KU Early Language and Literacy Initiative (KU ELLI)

KU ELLI is an evidenced-based project bringing together the existing research and knowledge regarding the influence of preschool experience and family interaction on the language and early literacy development of young children. It is currently working with 13 KU centres and 100+ staff associated with these centres on language and literacy development.

The KU ELLI Project was first funded by the Federal Government in 2004.

Initially, KU received $497,000 to be utilised over 4 years as part of the Federal Government's 'Stronger Families and Communities - Invest to Grow' strategy to establish and evaluate the Early Language and Literacy Initiative in two of KU's South West Sydney preschools that catered for children seen to be educationally at-risk.

Following this initial period KU ELLI has received additional funding which has enabled this Project to be replicated in a third preschool in Western Sydney, to establish a KU ELLI Special Interest Group (SIG) for staff employed across the full range of KU Children's Services; to disseminate information about this Project within the broader national and international Early Childhood community and more recently, in line with the funding body's shift in priorities, to adapt the Project to an Early Language and Literacy Family Support Program.

Why is KU ELLI important?

Development in language and early literacy learning has been shown by Snow and by Dickinsen to be an inherently social experience - an interactive process by which a child makes their own meaning of the sounds, words, reading and writing that they experience. In the context of the family it is a process that is influenced by the nature of the child's family and their cultural and ethnic background.

When the KU ELLI Project began it was specifically aimed at areas of Sydney where there were particular concerns about the literacy levels of children entering school. These were also areas where a significant number of children had been identified as having speech and language delays/disorders/disabilities. We are now extending the work we have undertaken within these centres to involve the families more deeply in an Early Language and Literacy Family Support Program.

With the advent of the Special Interest Group KU ELLI is now targeting children from many different socio-economic and cultural groups within KU centres including indigenous children and children from non-English speaking backgrounds, as well as infants aged from birth to two years.
As the Project continues to develop we are refining our knowledge of how best to serve the full range of children enrolled in the many KU Children's Services, their families and the staff so that we are able to offer programs rich in early language and literacy experiences.

How is the KU ELLI project implemented?

The KU ELLI project provides centre staff with in-service opportunities to learn about industry-leading practices in the development of language and literacy. This knowledge is then used to develop centre programs that meet the needs of children within the local community.

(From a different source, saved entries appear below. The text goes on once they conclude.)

Relaxed surfaces of NiPb (P4/nmm)

Miller indices refer to the conventional cell with roughly a = 3.6 Å, c = 6.4 Å. A slab's termination, or an adsorbate's site, needn't be the most stable one. Unless it was free, the lattice is the bulk crystal's, which may come from another functional.

A (001) slab (4 Ni and 4 Pb atoms), relaxed in RPBE:
8
Lattice="3.4954 0 0 0 3.4954 0 0 0 25.4923" pbc="T T F"
Pb 0.874 0.874 7.028
Ni 2.622 0.874 9.146
Ni 0.874 2.622 9.146
Pb 2.622 2.622 11.262
Pb 0.874 0.874 14.231
Ni 2.622 0.874 16.346
Ni 0.874 2.622 16.346
Pb 2.622 2.622 18.464

A (001) slab with H added as an adsorbate (1 H, 16 Ni and 16 Pb atoms), relaxed in RPBE with the first 20 atoms held:
33
Lattice="6.9908 0 0 0 6.9908 0 0 0 25.4923" pbc="T T F"
Pb 0.874 0.874 5.778
Pb 4.369 0.874 5.778
Pb 0.874 4.369 5.778
Pb 4.369 4.369 5.778
Ni 2.622 0.874 7.896
Ni 6.117 0.874 7.896
Ni 0.874 2.622 7.896
Ni 4.369 2.622 7.896
Ni 2.622 4.369 7.896
Ni 6.117 4.369 7.896
Ni 0.874 6.117 7.896
Ni 4.369 6.117 7.896
Pb 2.622 2.622 10.012
Pb 6.117 2.622 10.012
Pb 2.622 6.117 10.012
Pb 6.117 6.117 10.012
Pb 0.874 0.874 12.981
Pb 4.369 0.874 12.981
Pb 0.874 4.369 12.981
Pb 4.369 4.369 12.981
Ni 4.369 2.624 15.117
Ni 2.624 4.369 15.117
Ni 6.115 4.369 15.117
Ni 4.369 6.115 15.117
Ni 2.633 0.874 15.162
Ni 6.105 0.874 15.162
Ni 0.874 2.633 15.162
Ni 0.874 6.105 15.162
H 0.874 0.874 15.544
Pb 2.653 2.653 17.278
Pb 6.085 2.653 17.278
Pb 2.653 6.085 17.278
Pb 6.085 6.085 17.278

A (001) slab (16 Ni and 16 Pb atoms), relaxed in RPBE with the first 20 atoms held:
32
Lattice="6.9908 0 0 0 6.9908 0 0 0 25.4923" pbc="T T F"
Pb 0.874 0.874 5.778
Pb 4.369 0.874 5.778
Pb 0.874 4.369 5.778
Pb 4.369 4.369 5.778
Ni 2.622 0.874 7.896
Ni 6.117 0.874 7.896
Ni 0.874 2.622 7.896
Ni 4.369 2.622 7.896
Ni 2.622 4.369 7.896
Ni 6.117 4.369 7.896
Ni 0.874 6.117 7.896
Ni 4.369 6.117 7.896
Pb 2.622 2.622 10.012
Pb 6.117 2.622 10.012
Pb 2.622 6.117 10.012
Pb 6.117 6.117 10.012
Pb 0.874 0.874 12.981
Pb 4.369 0.874 12.981
Pb 0.874 4.369 12.981
Pb 4.369 4.369 12.981
Ni 2.624 0.874 15.122
Ni 6.114 0.874 15.122
Ni 0.874 2.624 15.122
Ni 4.369 2.622 15.109
Ni 2.622 4.369 15.109
Ni 6.116 4.369 15.109
Ni 0.874 6.114 15.122
Ni 4.369 6.116 15.109
Pb 2.627 2.627 17.245
Pb 6.112 2.627 17.245
Pb 2.627 6.112 17.245
Pb 6.112 6.112 17.245

Relaxed surfaces of Gd2Ni2In (Cmmm)

Miller indices refer to the conventional cell with roughly a = 3.9 Å, b = 14.2 Å, c = 3.8 Å. A slab's termination, or an adsorbate's site, needn't be the most stable one. Unless it was free, the lattice is the bulk crystal's, which may come from another functional.

A (100) slab (20 Gd, 10 In and 20 Ni atoms), relaxed in RPBE:
50
Lattice="7.5674 0 0 0 14.525 0 0 0 23.3518" pbc="T T F"
In 1.892 7.262 7.621
In 5.676 7.262 7.621
Gd 0 2.242 7.77
Gd 3.784 2.242 7.77
Ni 1.892 4.536 7.784
Ni 5.676 4.536 7.784
Ni 1.892 9.989 7.784
Ni 5.676 9.989 7.784
Gd 0 12.283 7.77
Gd 3.784 12.283 7.77
In 1.892 0 9.456
In 5.676 0 9.456
Ni 1.892 2.885 9.644
Ni 5.676 2.885 9.644
Ni 1.892 11.64 9.644
Ni 5.676 11.64 9.644
Gd 0 5.239 9.702
Gd 3.784 5.239 9.702
Gd 0 9.286 9.702
Gd 3.784 9.286 9.702
Gd 0 1.942 11.676
Gd 3.784 1.942 11.676
Ni 1.892 4.323 11.676
Ni 5.676 4.323 11.676
In 1.892 7.262 11.676
In 5.676 7.262 11.676
Ni 1.892 10.202 11.676
Ni 5.676 10.202 11.676
Gd 0 12.583 11.676
Gd 3.784 12.583 11.676
Gd 0 5.239 13.649
Gd 3.784 5.239 13.649
Gd 0 9.286 13.649
Gd 3.784 9.286 13.649
Ni 1.892 2.885 13.707
Ni 5.676 2.885 13.707
Ni 1.892 11.64 13.707
Ni 5.676 11.64 13.707
In 1.892 0 13.896
In 5.676 0 13.896
Gd 0 2.242 15.582
Gd 3.784 2.242 15.582
Ni 1.892 4.536 15.568
Ni 5.676 4.536 15.568
Ni 1.892 9.989 15.568
Ni 5.676 9.989 15.568
Gd 0 12.283 15.582
Gd 3.784 12.283 15.582
In 1.892 7.262 15.731
In 5.676 7.262 15.731

A (100) slab with O added as an adsorbate (20 Gd, 10 In, 20 Ni and 1 O atoms), relaxed in RPBE with the first 30 atoms held:
51
Lattice="7.5674 0 0 0 14.525 0 0 0 23.3518" pbc="T T F"
In 1.892 7.262 6.371
In 5.676 7.262 6.371
Gd 0 2.242 6.52
Gd 3.784 2.242 6.52
Ni 1.892 4.536 6.534
Ni 5.676 4.536 6.534
Ni 1.892 9.989 6.534
Ni 5.676 9.989 6.534
Gd 0 12.283 6.52
Gd 3.784 12.283 6.52
In 1.892 0 8.206
In 5.676 0 8.206
Ni 1.892 2.885 8.394
Ni 5.676 2.885 8.394
Ni 1.892 11.64 8.394
Ni 5.676 11.64 8.394
Gd 0 5.239 8.452
Gd 3.784 5.239 8.452
Gd 0 9.286 8.452
Gd 3.784 9.286 8.452
Gd 0 1.942 10.426
Gd 3.784 1.942 10.426
Ni 1.892 4.323 10.426
Ni 5.676 4.323 10.426
In 1.892 7.262 10.426
In 5.676 7.262 10.426
Ni 1.892 10.202 10.426
Ni 5.676 10.202 10.426
Gd 0 12.583 10.426
Gd 3.784 12.583 10.426
Ni 1.892 2.847 12.371
Gd 0.026 5.197 12.418
Gd 3.758 5.198 12.419
Gd 0.001 9.279 12.381
Gd 3.782 9.279 12.381
Ni 5.675 11.65 12.45
Ni 5.675 2.902 12.465
Ni 1.892 11.633 12.457
In 5.675 0.009 12.642
In 1.893 14.515 12.598
Ni 5.676 4.513 14.3
Ni 1.892 9.96 14.29
Ni 5.676 9.984 14.295
Gd 3.785 12.289 14.315
Gd 7.566 12.29 14.315
In 1.891 7.222 14.374
In 5.677 7.25 14.437
Gd 0.103 2.159 14.467
Gd 3.68 2.16 14.468
Ni 1.891 4.575 14.495
O 1.892 2.861 15.452

A (100) slab with O added as an adsorbate (20 Gd, 10 In, 20 Ni and 1 O atoms, net moment 0.3 μB), relaxed in RPBE with the first 30 atoms held:
51
Lattice="7.5674 0 0 0 14.525 0 0 0 23.3518" pbc="T T F"
In 1.892 7.262 6.371
In 5.676 7.262 6.371
Gd 0 2.242 6.52
Gd 3.784 2.242 6.52
Ni 1.892 4.536 6.534
Ni 5.676 4.536 6.534
Ni 1.892 9.989 6.534
Ni 5.676 9.989 6.534
Gd 0 12.283 6.52
Gd 3.784 12.283 6.52
In 1.892 0 8.206
In 5.676 0 8.206
Ni 1.892 2.885 8.394
Ni 5.676 2.885 8.394
Ni 1.892 11.64 8.394
Ni 5.676 11.64 8.394
Gd 0 5.239 8.452
Gd 3.784 5.239 8.452
Gd 0 9.286 8.452
Gd 3.784 9.286 8.452
Gd 0 1.942 10.426
Gd 3.784 1.942 10.426
Ni 1.892 4.323 10.426
Ni 5.676 4.323 10.426
In 1.892 7.262 10.426
In 5.676 7.262 10.426
Ni 1.892 10.202 10.426
Ni 5.676 10.202 10.426
Gd 0 12.583 10.426
Gd 3.784 12.583 10.426
In 1.984 0 12.427
In 5.584 0 12.427
Gd 0 5.175 12.432
Gd 3.784 5.217 12.394
Gd 0 9.348 12.432
Gd 3.784 9.309 12.397
Ni 1.884 2.827 12.486
Ni 5.683 2.827 12.486
Ni 1.883 11.698 12.487
Ni 5.685 11.698 12.487
Gd 3.784 2.236 14.324
Ni 1.923 4.506 14.309
Ni 5.644 4.506 14.309
Ni 1.922 10.022 14.314
Ni 5.646 10.022 14.314
Gd 3.784 12.282 14.323
In 1.881 7.264 14.45
In 5.687 7.264 14.45
Gd 0 1.888 14.489
Gd 0 12.639 14.486
O 0 0.001 15.429

Relaxed structures: MgZnO2

A uniaxial stress strained MgZnO2 along [11-20]. Positive strain is tensile. The atoms and the rest of the lattice relaxed, so that the only stress is the imposed one.

MgZnO2 (P3m1), relaxed in PBE (VASP):
{"group": "P3m1", "cell": {"a": 3.297, "c": 15.657}, "sites": [["Mg", "1a", 0, 0, 0.0011], ["Mg", "1a", 0, 0, 0.3314], ["Mg", "1b", "1/3", "2/3", 0.1661], ["O", "1a", 0, 0, 0.1286], ["O", "1a", 0, 0, 0.4594], ["O", "1a", 0, 0, 0.7975], ["O", "1b", "1/3", "2/3", 0.2936], ["O", "1b", "1/3", "2/3", 0.6289], ["O", "1b", "1/3", "2/3", 0.9658], ["Zn", "1a", 0, 0, 0.6683], ["Zn", "1b", "1/3", "2/3", 0.4998], ["Zn", "1b", "1/3", "2/3", 0.8371]]}

MgZnO2 (P3m1), -0.75% uniaxial strain along [11-20], relaxed in PBE (VASP):
{"group": "Cm", "cell": {"a": 5.728, "b": 3.273, "c": 15.693, "beta": 90.0}, "sites": [["Mg", "2a", 0.0006, 0, 0.1663], ["Mg", "2a", 0.3328, 0, 0.0013], ["Mg", "2a", 0.3329, 0, 0.3316], ["O", "2a", 0.001, 0, 0.9656], ["O", "2a", 0.001, 0, 0.2934], ["O", "2a", 0.001, 0, 0.6287], ["O", "2a", 0.3321, 0, 0.4592], ["O", "2a", 0.3323, 0, 0.7973], ["O", "2a", 0.3325, 0, 0.1285], ["Zn", "2a", 0.0005, 0, 0.5], ["Zn", "2a", 0.0007, 0, 0.8373], ["Zn", "2a", 0.3326, 0, 0.6684]]}

MgZnO2 (P3m1), -1.5% uniaxial strain along [11-20], relaxed in PBE (VASP):
{"group": "Cm", "cell": {"a": 5.744, "b": 3.248, "c": 15.728, "beta": 90.01}, "sites": [["Mg", "2a", 0.0013, 0, 0.1665], ["Mg", "2a", 0.3322, 0, 0.0014], ["Mg", "2a", 0.3324, 0, 0.3318], ["O", "2a", 0.0019, 0, 0.9654], ["O", "2a", 0.002, 0, 0.2933], ["O", "2a", 0.002, 0, 0.6285], ["O", "2a", 0.331, 0, 0.459], ["O", "2a", 0.3312, 0, 0.7971], ["O", "2a", 0.3316, 0, 0.1283], ["Zn", "2a", 0.001, 0, 0.5002], ["Zn", "2a", 0.0014, 0, 0.8375], ["Zn", "2a", 0.3319, 0, 0.6686]]}

MgZnO2 (P3m1), -2.25% uniaxial strain along [11-20], relaxed in PBE (VASP):
{"group": "Cm", "cell": {"a": 5.76, "b": 3.223, "c": 15.763, "beta": 90.01}, "sites": [["Mg", "2a", 0.0019, 0, 0.1667], ["Mg", "2a", 0.3317, 0, 0.0016], ["Mg", "2a", 0.332, 0, 0.3319], ["O", "2a", 0.0029, 0, 0.9652], ["O", "2a", 0.003, 0, 0.6283], ["O", "2a", 0.003, 0, 0.2931], ["O", "2a", 0.3298, 0, 0.4588], ["O", "2a", 0.3301, 0, 0.7969], ["O", "2a", 0.3308, 0, 0.1281], ["Zn", "2a", 0.0016, 0, 0.5004], ["Zn", "2a", 0.002, 0, 0.8377], ["Zn", "2a", 0.3312, 0, 0.6688]]}

MgZnO2 (P3m1), -2.25% uniaxial strain along [11-20], other dimensions held, relaxed in PBE (VASP):
{"group": "Cm", "cell": {"a": 5.711, "b": 3.223, "c": 15.657, "beta": 90.0}, "sites": [["Mg", "2a", 0.0014, 0, 0.8334], ["Mg", "2a", 0.3321, 0, 0.9984], ["Mg", "2a", 0.3323, 0, 0.6683], ["O", "2a", 0.0021, 0, 0.0345], ["O", "2a", 0.0022, 0, 0.7068], ["O", "2a", 0.0023, 0, 0.3717], ["O", "2a", 0.3307, 0, 0.5413], ["O", "2a", 0.3309, 0, 0.203], ["O", "2a", 0.3315, 0, 0.8717], ["Zn", "2a", 0.0011, 0, 0.4998], ["Zn", "2a", 0.0014, 0, 0.1623], ["Zn", "2a", 0.3319, 0, 0.3313]]}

The project also works closely with families to assist them in better understanding the language and literacy needs of their child/ren. This is achieved by providing families with opportunities for interactive learning experiences as part of the centres' programs and through access to the support of a Speech and Language Pathologist, a Literacy Support Specialist or Family Literacy Support Specialist.

It also provides a forum on Google Groups for KU staff to discuss key issues relating to aspects of early language and literacy development and programming to optimise this development within their centres; regular professional support visits are offered each term to services linked into the Special Interest Group; access to journal articles of specific relevance to individual Action Research Projects being undertaken within different services and opportunities for staff to share their knowledge and experience in working with the children and families at their individual centres at a range of KU forums

KU ELLI has produced a Program Guide on working with children in the two-to-five age group and their families and videos for use with families. It is proposed that at least one further Program Guide will be developed to support the implementation of early language and literacy programs with infants, and children from non-English speaking backgrounds and their families.

KU ELLI is designed to:

  • Enhance the language development of children from low-income households who are seen to be educationally at-risk
  • Increase the literacy knowledge of these children in the preschool years

The project provides a model of early language and literacy intervention based on resourcing low-income families (mothers, fathers and others) and early childhood staff. It has been designed to enhance the confidence of these families in providing language and literacy experiences for their children and to augment the knowledge and skills of early childhood staff in programming for the language and literacy development of these children. The development of the KU ELLI Project is based on the existing research and knowledge regarding the influence of preschool experience and family interaction on the language and literacy development of children seen to be educationally at-risk. The project is continuing into it's 2nd phase in 2013.

Key findings of the KU ELLI Project

An evaluation of the implementation of the KU ELLI Project in the original KU ELLI preschools demonstrated that they had successfully implemented a number of social constructivist strategies to promote the children's development of language and literacy. The strategies they used took into account the cultural and social diversity of the communities in which the programs were operating and reflected the relationships that existed between the staff, the children and their families.

The strategies that proved to be most effective in enhancing children's development included:

  • A focus on enhancing the relationships within the context of the preschool, between staff and adult family members, and with the children.
  • Offering a comprehensive staff development program that not only provided information to staff on areas such as the development of speech and language, early literacy and working with families, but also emphasised the importance of planning for these areas as part of the daily program offered at the preschool.
  • The provision of a Speech Pathologist and a Literacy Support Specialist to support the preschool staff in planning programs that catered to the children's language delays and disabilities and to share their knowledge and experience with the children's parents and families.